I have this snippet of code:

#include <stdio.h>     

void optimization_headache()    
{    
    int t = 11;    
    int l[1047] = {0};    
    int u_lu[23] = {0};    

    int u = 0;    

    l[0] = 0;    
    l[1] = 0;    

    do {    
        u++;    
        //printf("Incrementing u, now u is %d\n", u);     
        u_lu[u + 1] = u - l[u + 1];    
    } while ((u < t * 2) && (l[u + 1] <= t));    

    printf("u = %d, l[u] = %d, t = %d, u_lu[u] = %d\n", u, l[u], t, u_lu[u]);    
}    

int main()    
{    
    optimization_headache();    

    return 0;    
}

Upon compiling with optimizations off ($ gcc -Wall -Wextra -O0 main.c), the code compiles, and I get the following output:

u = 22, l[u] = 0, t = 11, u_lu[u] = 21

When I compile with full optimizations ($ gcc -Wall -Wextra -O3 main.c), the program hangs, and top indicates it's using 100% of my CPU. It must be running forever in the do while loop.

I can get the code to compile with full optimizations and run correctly by changing one or all of the following:

1) If I comment out l[0] = 0; l[1] = 0;.

2) If I make u a volatile int instead.

3) If I uncomment the printf inside the do while loop.

So obviously, I don't understand what the optimizations are doing, and why it changes the behavior of my program. I could just choose one of the above solutions to get it to run, but I really really want to know what's going on here. It's so weird to me.

(The C++ tag might not be appropriate, but I see the same behavior using g++ as well)

Answer 1

As pointed out in the comments, this could happen if you invokes undefined behavior.

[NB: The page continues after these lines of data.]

{"compound": "HfTi2GeO8", "space_group": "Cmmm", "method": "r²SCAN", "shear modulus (Hill average) [GPa]": 122.2, "Young's modulus (Hill average) [GPa]": 312.6, "Poisson's ratio (Hill average)": 0.279, "longitudinal speed of sound in a polycrystal [km/s]": 8.038, "transverse speed of sound in a polycrystal [km/s]": 4.452}
{"compound": "Zn2In2GaGe", "space_group": "No. 1", "system": "ε_biax = +0.8% in the (001) plane", "method": "HSE", "calculated band gap [eV]": 0.00}
{"compound": "YbBO3", "space_group": "R-3c", "method": "HSEsol", "remark": "4f levels left out", "calculated band gap [eV]": 7.05}
{"compound": "Pd4NiAgIn6", "space_group": "No. 139", "method": "SevenNet-0 (machine-learned potential)", "volume [Å³/atom]": 18.1}
{"compound": "TiMo2Si3Ge3", "space_group": "No. 5", "system": "+1.2% strain applied along the [010] axis", "method": "PET-OMAD-S (machine-learned potential)", "energy relative to the unstrained cell [meV/atom]": 1.669, "uniaxial stress, positive in tension [GPa]": 3.088}
{"compound": "BaYMn4P4", "space_group": "No. 123", "system": "pressurized to 3 GPa", "method": "GGA-PBEsol", "volume [Å³/atom]": 15.5}
{"compound": "AuCu2Sn4", "space_group": "No. 12", "method": "GGA-PBEsol", "lowest optical phonon at the zone centre (negative if imaginary) [cm⁻¹]": 55.19}
{"compound": "WCo2Ni", "space_group": "No. 123", "method": "r²SCAN", "lattice constant a [Å]": 3.625, "lattice constant c [Å]": 3.470, "density [g/cm³]": 13.13, "mean distance to the nearest neighbour [Å]": 2.509, "shortest distance from Ni to its first shell of neighbours [Å]": 2.509, "longest distance from Ni to its first shell of neighbours [Å]": 2.563}
{"compound": "LiCuGa2Te4", "space_group": "No. 121", "method": "r²SCAN", "formation energy [eV/atom]": -0.52}
{"compound": "CsRb2MnO4", "space_group": "No. 121", "method": "LDA", "remark": "doubtful: it includes the strain energy of another functional's geometry", "formation energy [eV/atom]": -1.87}
{"compound": "Ir3Rh3Pt2Al8", "space_group": "No. 42", "system": "Fmm2 ordered phase, 71% dissimilar pairs", "method": "LDA+SOC", "remark": "doubtful: it includes the strain energy of another functional's geometry", "formation energy [eV/atom]": -0.98}
{"compound": "Y5LiIn4", "space_group": "No. 123", "method": "PET-OMat-S (machine-learned potential)", "elastic constant C44 [GPa]": 41.54, "Poisson's ratio (Hill average)": 0.317, "longitudinal speed of sound in a polycrystal [km/s]": 3.690, "transverse speed of sound in a polycrystal [km/s]": 1.911, "elastic Debye temperature [K]": 214.1}
{"compound": "ordered SnZnSe0.5Te1.5", "space_group": "No. 65", "method": "PET-OMAD-S (machine-learned potential)", "lowest optical phonon at the zone centre (negative if imaginary) [cm⁻¹]": -69.12}
{"compound": "Ge2Bi2Se5", "system": "nanosheet", "method": "HSE", "remark": "doubtful", "hole mass (harmonic mean over directions) [m_e]": 1.030}
{"compound": "Zr3TeSeS4", "system": "nanosheet", "method": "r²SCAN", "mean distance to the nearest neighbour [Å]": 2.619, "height between the outermost atoms [Å]": 3.478, "lattice constant a [Å]": 6.524, "lattice constant b [Å]": 11.28, "mean distance from the Zr site to its 6 nearest neighbours [Å]": 2.649}
{"compound": "ZnHfO3", "space_group": "No. 161", "method": "GGA-PBEsol", "shear modulus (Hill average) [GPa]": 79.19, "Young's modulus (Hill average) [GPa]": 208.4, "elastic constant C11 [GPa]": 314.2, "elastic constant C12 [GPa]": 153.6, "elastic constant C13 [GPa]": 128.8}
{"compound": "ordered WPbS2.5Se1.5", "space_group": "No. 156", "system": "pressurized to 1 GPa", "method": "r²SCAN+rVV10", "volume [Å³/atom]": 21.7}
{"compound": "CsPrS2", "space_group": "No. 166", "system": "pressurized to 1 GPa", "method": "GGA-PBEsol", "remark": "doubtful", "density of states within about 0.2 eV of the Fermi level [states/eV per atom]": 1.609}
{"compound": "ordered In0.625Al0.375P0.125Sb0.875", "space_group": "No. 25", "system": "constrained to the Ga5Al3PSb7 lattice", "method": "r²SCAN", "calculated band gap [eV]": 0.68}
{"compound": "Mn3Pt4Ni", "space_group": "No. 65", "system": "+3.6% strain applied along the [100] axis", "method": "GGA-PBEsol", "density of states within about 0.4 eV of the Fermi level [states/eV per atom]": 0.886, "largest spin moment on one atom [μB]": 3.507, "uniaxial stress, positive in tension [GPa]": 7.174}
{"compound": "CBrAs", "space_group": "No. 160", "system": "ε_biax = -1% in the (0001) plane", "method": "r²SCAN+D3(BJ)", "remark": "doubtful", "electron effective mass [m_e]": 1.09}
{"compound": "MoOs3", "space_group": "Pmmn", "system": "-0.75% biaxial strain in the (100) plane", "method": "r²SCAN", "density of states within about 0.2 eV of the Fermi level [states/eV per atom]": 0.755, "energy relative to the unstrained cell [meV/atom]": 4.034, "mean in-plane stress, positive in tension [GPa]": -6.098}
{"compound": "ordered Hf3.5Zr0.5CN", "space_group": "No. 25", "method": "r²SCAN", "density of states within about 0.4 eV of the Fermi level [states/eV per atom]": 0.443}
{"compound": "Ba2Pd3O5", "space_group": "No. 65", "method": "GGA-PBEsol", "formation energy [eV/atom]": -1.38}
{"compound": "W3Co2Al3", "space_group": "No. 189", "system": "ε_biax = +2.4% in the (11-20) plane", "method": "HSE", "density of states within about 0.2 eV of the Fermi level [states/eV per atom]": 0.391, "energy relative to the unstrained cell [meV/atom]": 16.89, "mean in-plane stress, positive in tension [GPa]": 8.124}
{"compound": "RbPbCl3", "space_group": "R-3c", "method": "r²SCAN+SOC", "electron effective mass [m_e]": 0.33}
{"compound": "CrFe4Rh", "space_group": "No. 216", "system": "(001) plane strained biaxially by +2.25%, remaining dimensions unchanged", "method": "GGA-PBEsol", "remark": "doubtful", "energy relative to the unstrained cell [meV/atom]": 15.22, "mean in-plane stress, positive in tension [GPa]": 8.986}
{"compound": "InGa5Te3Se3", "space_group": "No. 8", "system": "(001) plane strained biaxially by +1%, remaining dimensions unchanged", "method": "rev-vdW-DF2", "hole mass (harmonic mean over directions) [m_e]": 0.281}
{"compound": "brookite titanium dioxide", "space_group": "No. 61", "system": "+1.5% [100] uniaxial strain, lateral dimensions fixed", "method": "r²SCAN", "hole mass (harmonic mean over directions) [m_e]": 1.575, "energy relative to the unstrained cell [meV/atom]": 2.074, "uniaxial stress, positive in tension [GPa]": 4.697, "measured": "unstrained TiO2 (anatase, I41/amd): hole mass 0.8 m_e"}
{"compound": "InGa2Al3As6", "space_group": "No. 146", "method": "GFN1-xTB (tight binding)", "volume [Å³/atom]": 22.9}
{"compound": "Cu4Sn", "space_group": "No. 166", "method": "r²SCAN", "lowest optical phonon at the zone centre (negative if imaginary) [cm⁻¹]": 51.65}
{"compound": "ordered SnPbSe0.5Te1.5", "space_group": "No. 156", "method": "vdW-DF-C09", "remark": "doubtful: it includes the strain energy of another functional's geometry", "formation energy [eV/atom]": -0.17}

First-principles data

With r²SCAN, we obtain for a (110) slab of Mn5Ge in Cmmm (Mn-terminated, with Mn and Ge beneath) a WF of 3.62 eV.
Calculations on interstitial In diffusion in corundum alumina in R-3c (+1 charge state) with HSE06 yield a migration barrier along [0 0 1] of 1.55 eV.
With r2SCAN with HSE06 band edges, we obtain for S at the F position (S_F) in trirutile-type lithium hexafluorogermanate (Wyckoff position 8j (0.31, 0.31, 0.35)) (remark: further charges may be stable) a zero-phonon line (ZPL) for hole capture at q = -1 of 5.62 eV, a relaxation energy for hole capture in charge state -1 of 1.42 eV, an average phonon energy ⟨ħω⟩ for hole trapping at a defect of charge -1 of 62 meV, a lower bound on the Huang–Rhys factor S for hole capture in charge state -1 of 23.0, a crossing-point barrier for nonradiative multiphonon hole capture by the center in charge state -1 of 3.09 eV and a photoluminescence peak energy for radiative recombination of a valence-band hole with the defect in charge state -1 of 4.19 eV.
With r2SCAN+U, we obtain for a substitutionally disordered alloy of Ni0.75Zn0.25CO3 in R-3c an average volume per atom of 9.1 A^3/atom.
With r2SCAN with HSE06 band edges, we obtain for a Ga-on-Cu antisite defect (Ga_Cu) in CuGaTeS in Cc (growth conditions giving the lowest defect formation energy) (remark: further charges may be stable) a midgap formation energy of 1.50 eV.
Calculations on Ca at the Na position (Ca_Na) in Na4AgF5 in Immm (4i site, fractional coordinates 0, 0, 0.2, growth regime where this defect forms most readily) with r2SCAN with HSE06 band edges (remark: further charges may be stable) yield a midgap formation energy of 2.26 eV.
With r²SCAN, we obtain for the (110) surface of Ca3AsN in Pm-3m (ending in half a plane of Ca over CaAsN) (remark: The ionisation energy lies outside the usual range, so it may be wrong) a surface formation energy of 0.88 J/m^2.
Calculations on a (101) slab of Rb3Mn2Cl7 in I4/mmm (terminated by half a layer of Rb, with Cl, Rb and Cl beneath, from the bulk band edges) with HSE06 yield an EA of 1.09 eV.
With r²SCAN, we obtain for the (010) surface of Ca5Si4 in C2/m (ending in Ca5Si4 over Ca5Si4) an isotropic surface stress f (tensile positive) of 0.5 N/m.
With r²SCAN, we obtain for Be migration by the interstitial mechanism in Si3N4 in P63/m (β-phase, charge +2) a migration barrier along [0 0 1] of 0.32 eV and a three-dimensional diffusion barrier (upper limit) of 1.18 eV.
Calculations on a (001) slab of EuCuIn4 in Cmcm (In-terminated, with In and In beneath) with r²SCAN yield a WF of 4.15 eV.
Calculations on a (010) slab of Ca3Sn2O7 in Cmc21 (terminated by 4 O, with 3 O beneath) with r²SCAN yield an occupied surface-state energy relative to the VBM of 0.39 eV, a lowest empty surface level below the bottom of the conduction band of 0.47 eV and an isotropic surface stress f (tensile positive) of 1.4 N/m.
With r²SCAN, we obtain for a (100) slab of V4Zn5 in I4/mmm (terminated by 2 Zn, with V beneath) a local magnetic moment of the topmost V atoms of 1.24 Bohr magnetons.
With HSE06, we obtain for interstitial Br diffusion in wurtzite aluminum nitride (-1 charge state) (remark: r2SCAN's barrier changed by +0.30 eV from the smaller supercell to the larger, so it may not be converged in the cell's size; r2SCAN's value in the smaller cell, where this and the later corrections are taken, differs from the larger cell's by 0.31 eV; this method missed its lab check) an activation energy for migration in the (0 0 1) plane of 1.22 eV.
Calculations on a (010) slab of Ca3MgO4 in Pmmm (Ca2O2-terminated, with CaMgO2 beneath, from the bulk band edges) with HSE06 yield an EA of -1.09 eV.
With r2SCAN with HSE06 band edges, we obtain for N at the Sb position (N_Sb) in Hf2Pd2AlSb in I-42d (growth conditions giving the lowest defect formation energy) (remark: further charges may be stable) a formation energy at the VBM for charge state -1 of 6.05 eV and a formation energy at the VBM for charge state -2 of 6.81 eV.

Computed values

revTPSS gives Mg3Cd2HgS6 (Cm, monoclinic) a computed widest gap in the density of states around EF of 1.669 eV and a computed energy separation between the highest filled and lowest empty states of 1.669 eV.
HSE06 gives the neutral Po self-interstitial (Po_i) in SrPtPoO6 (P312, trigonal) (27-atom cell) a computed widest gap in the density of states around EF of 1.310 eV and a computed energy separation between the highest filled and lowest empty states of 1.310 eV.
r2SCAN predicts that D022 NbAl3 (I4/mmm) has a lattice parameter a of 3.834 Å and a c-axis length of 8.579 Å. In experiments on it, a = 3.832, c = 8.597 Å (D0_22, polycrystal, about 0.9 at.% Ni dissolved, X-ray diffraction).
HSE06 gives Zr on the La site (ZrLa) in La2Ir3CoSi4 (P-4m2, tetragonal) (1 in 6) a density of states within about 0.4 eV of the Fermi energy of 0.260 states/eV per atom.
HSE06 gives a Sc2HfRu3(101) slab (P4/mmm, tetragonal) (12.1 Å film) a computed VBM–CBM gap of 0.00 eV.
HSE06 gives a MnNi2(001) slab (I41/amd, tetragonal) (5.4 Å film) a computed VBM–CBM gap of 0.00 eV.
HISS gives C substituting for N (next to 6 Ta) in Ta2MoN3 (P-6m2) (1 in 12) a density of states within about 0.4 eV of the Fermi energy of 0.167 states/eV per atom.
r2SCAN gives S on the O site (SO) in Li6CoO4 (P42/nmc, tetragonal) (1 in 16) a total spin moment ms of the cell of 12 Bohr magnetons and a highest spin moment of any atom of 2.486 Bohr magnetons.
HSEsol gives a neutral Mg-site vacancy (VMg) in Ba3CaMg2 (P4/mmm, tetragonal) (24-atom cell) a density of states within about 0.4 eV of the Fermi energy of 1.003 states/eV per atom.
PBEsol predicts that Mo3P (C2, monoclinic) has a density of states within about 0.4 eV of the Fermi energy of 0.686 states/eV per atom.
LDA predicts that Mn on the Ru site (Mn_Ru) in VRu2Ga (Fm-3m, cubic) (1 in 16) has a density of states within about 0.4 eV of the Fermi energy of 0.430 states/eV per atom.
HSE06 predicts that Te substituting for Se (site 3 of 4) in SnGeSe4 (P1) (1 in 24) has a computed widest gap in the density of states around EF of 2.148 eV and a computed energy separation between the highest filled and lowest empty states of 2.148 eV.
HSE06 predicts that a SnSeTe(110) slab (Pnma, orthorhombic) (7.8 Å film) has a work function Φ of 4.90 eV.
HSE06 gives the (100) surface of Cr4Ru (I4/m) (9.6 Å film) a density of states within about 0.2 eV of the Fermi energy of 0.651 states/eV per atom.
HSE06 gives Hf2WGa3 (R-3m, rhombohedral) an elastic stiffness constant C33 of 286.4 GPa, an elastic stiffness constant C44 of 116.0 GPa, a maximum phonon frequency at Γ (simulation cell) of 323.3 cm⁻¹, a VRH Poisson's ratio of 0.249, a longitudinal sound speed in the polycrystalline material of 4.849 km/s and a shear sound speed (polycrystalline) of 2.803 km/s.
HISS predicts that the (11-20) surface of InSnSb (P63mc) (4.2 Å film) (remark: doubtful: it includes the strain energy of another functional's geometry) has a surface energy of 0.36 J/m².
MACE-MPA-0 (machine-learned potential) predicts that a neutral O-site vacancy (VO) in Sr2CuO2ClI (I4mm, tetragonal) (35-atom cell, from the pure elements) has a formation energy of 2.78 eV.
r2SCAN gives NiAgBi2 (P-3m1) a cell volume per atom of 22.6 A^3/atom.
r2SCAN predicts that TaRhNiCu (I-4m2) has a lattice parameter a of 3.815 Å, a c-axis length of 7.286 Å, a mass per unit volume of 12.72 g/cm^3, an average nearest-neighbor distance ⟨dNN⟩ of 2.637 Å and a shortest interatomic distance d_min of 2.637 Å.
r2SCAN gives O on the N site (ON) (next to 6 Ti) in ScTiSnN (P-3m1, trigonal) (1 in 8) a density of states within about 0.4 eV of the Fermi energy of 0.488 states/eV per atom.
HSE06 predicts that a C14 Laves phase TiCr2(10-10) slab (12.5 Å film) (remark: doubtful: it includes the strain energy of another functional's geometry) has a surface energy of 3.16 J/m².
r2SCAN gives LaIrZn (Pnma) a cell volume per atom of 20.7 A^3/atom.
r²SCAN+D3(BJ)-ATM predicts that a K2PtSb2(100) slab (Cmcm, orthorhombic) (13.8 Å film) has an E_vac − E_CBM of 2.37 eV.
rev-vdW-DF2 gives ZrHf2Se6 (P-31m) an enthalpy of formation of -1.35 eV atom⁻¹.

In your case, this is the relevant part:

int t = 11;    
int u_lu[23] = {0};    

do {    
    u++;    
    u_lu[u + 1] = u - l[u + 1];    
} while ((u < t * 2) /*...*/);    

The loop runs while u is smaller then 22, so it can become 21. But inside the loop, you increment u twice and writing to u_lu[23]. This is one more then allocated.